NEWS BLOG (WSAU) Many years ago I lived in New Hampshire, the other insurance optional state.
It was my first job out of college. I rented a small downtown apartment for $340 a month. All of my worldly possessions fit into those three rooms. I drove a compact Hyundai hatchback that I bought from my father for $500. Money was tight. I didn’t want to pay for car insurance if the state said I didn’t have to have it.
I remember arguing with my father about it. He had two points. First, he was worried about my financial future. If I ever caused a serious car crash, how would I ever get a mortgage or any other type of credit if I had expensive lawsuits hanging over me? Secondly, he said it was socially irresponsible for people to drive around with the potential to cause tremendous damage and no way of paying for it.
I had one counter-point: If I was, God forbid, to cause an accident, what would the victims sue me for? My CD’s ? My books? I was young and had no net-worth. Insurance was for people who had things to protect. No one wants to be financially wiped out because they caused a car accident. My I didn’t have things that needed protecting.

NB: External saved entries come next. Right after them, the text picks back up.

{"compound": "monoclinic BaSrNb4O12", "space_group": "P2/m", "method": "GGA-PBEsol", "conduction-band effective mass [mₑ]": 0.77}
{"compound": "GeSi6C7", "space_group": "Imm2", "method": "PET-OMat-S (machine-learned potential)", "bulk elastic modulus [GPa]": 201}
{"compound": "C4H9NO2Se", "space_group": "P-1", "method": "GW (G₀W₀@PBEsol)", "computed smallest direct gap [eV]": 6.754}
{"compound": "tetragonal AuAg4", "space_group": "I4/m", "method": "SevenNet-l3i5 (machine-learned potential)", "remark": "without LO-TO splitting", "highest-frequency Γ mode without LO–TO splitting [cm-1]": 137}
{"compound": "Fe2Ni", "space_group": "Immm", "method": "AM05", "magnetic moment per atom [μB per atom]": 1.94}
{"compound": "tetragonal BaSrCo4C4", "space_group": "I422", "method": "GGA-PBEsol", "cell volume per atom [Å³/atom]": 16.3}
{"compound": "NpAl2", "space_group": "Fd-3m", "method": "DFT-LDA", "average DOS within approximately ±0.2 eV of the Fermi level [states/eV per atom]": 1.923, "spin polarization near the Fermi level [%]": 64.52, "maximum local spin moment [μ_B]": 3.534, "experimental value": "ordered moment = 1.5 μB (cubic Laves phase (MgCu2 type), for Np, neutron diffraction or Mössbauer)"}
{"compound": "tetragonal ZrS", "space_group": "P4/nmm", "system": "-3% biaxial strain in the (110) plane", "method": "LAK", "cell volume per atom [Å³/atom]": 17.9, "experimental value": "unstrained ZrS (P4/nmm): volume = 19.88 Å³/atom (diffraction)"}
{"compound": "monoclinic PdTeO3", "space_group": "P2_1/m", "system": "+2% biaxial strain in the (001) plane, other dimensions held", "method": "N12", "computed smallest direct gap [eV]": 0.940}
{"compound": "orthorhombic TaNbAs2", "space_group": "Imm2", "system": "+2.4% biaxial strain in the (001) plane, other dimensions held", "method": "HSE", "computed VBM–CBM gap [eV]": 0.00}
{"compound": "hexagonal FeO", "space_group": "P6_3/mmc", "system": "spins up-up-down", "method": "HSE", "remark": "doubtful: the cells may be in different spin or electronic states, so their differences needn't come from the stated change", "maximum local spin moment [μ_B]": 3.619, "experimental value": "FeO (Fm-3m): ordered moment = 4.03 μB (for Fe, for the composition Fe₀.₉₉O, at 8 K, by neutron diffraction, on a powder)"}
{"compound": "cubic Cs2LiFeCl6", "space_group": "Fm-3m", "method": "DD-RSH-CAM", "remark": "not the ground state", "maximum local spin moment [μ_B]": 4.383}
{"compound": "orthorhombic Co5Al7", "space_group": "Amm2", "system": "+3% shear strain between [100] and [010]", "method": "GGA-PBEsol", "average DOS within approximately ±0.4 eV of the Fermi level [states/eV per atom]": 0.821, "spin polarization near the Fermi level [%]": -10.46, "maximum local spin moment [μ_B]": 0.295, "energy relative to the unstrained structure [meV per atom]": 3.806, "shear stress σ_s [GPa]": 3.250}
{"compound": "rhombohedral Ba2MgN6C6O6", "space_group": "R-3", "method": "Hartree-Fock", "computed VBM–CBM gap [eV]": 13.40}
{"compound": "cubic BaGeBr6", "space_group": "Fm-3m", "method": "GGA-PBEsol", "remark": "without LO-TO splitting", "highest-frequency Γ mode without LO–TO splitting [cm-1]": 204}
{"compound": "orthorhombic Fe5Zn", "space_group": "Cmmm", "method": "MACE-MPA-0 (machine-learned potential)", "remark": "without LO-TO splitting", "highest-frequency Γ mode without LO–TO splitting [cm-1]": 275}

In the end, I got insurance. New Hampshire was a small state. On weekends I’d drive to Boston. I’d hop in the car to visit family and friends in Connecticut and New York. Those states required insurance. Police there always asked for insurance cards when they pulled over a car with New Hampshire plates. That your home state didn’t require insurance wasn’t an excuse. Connecticut would impound your car until a driver with insurance showed up to legally drive it home. I decided it wasn’t worth the risk.
In Wisconsin, the state just decided that for you.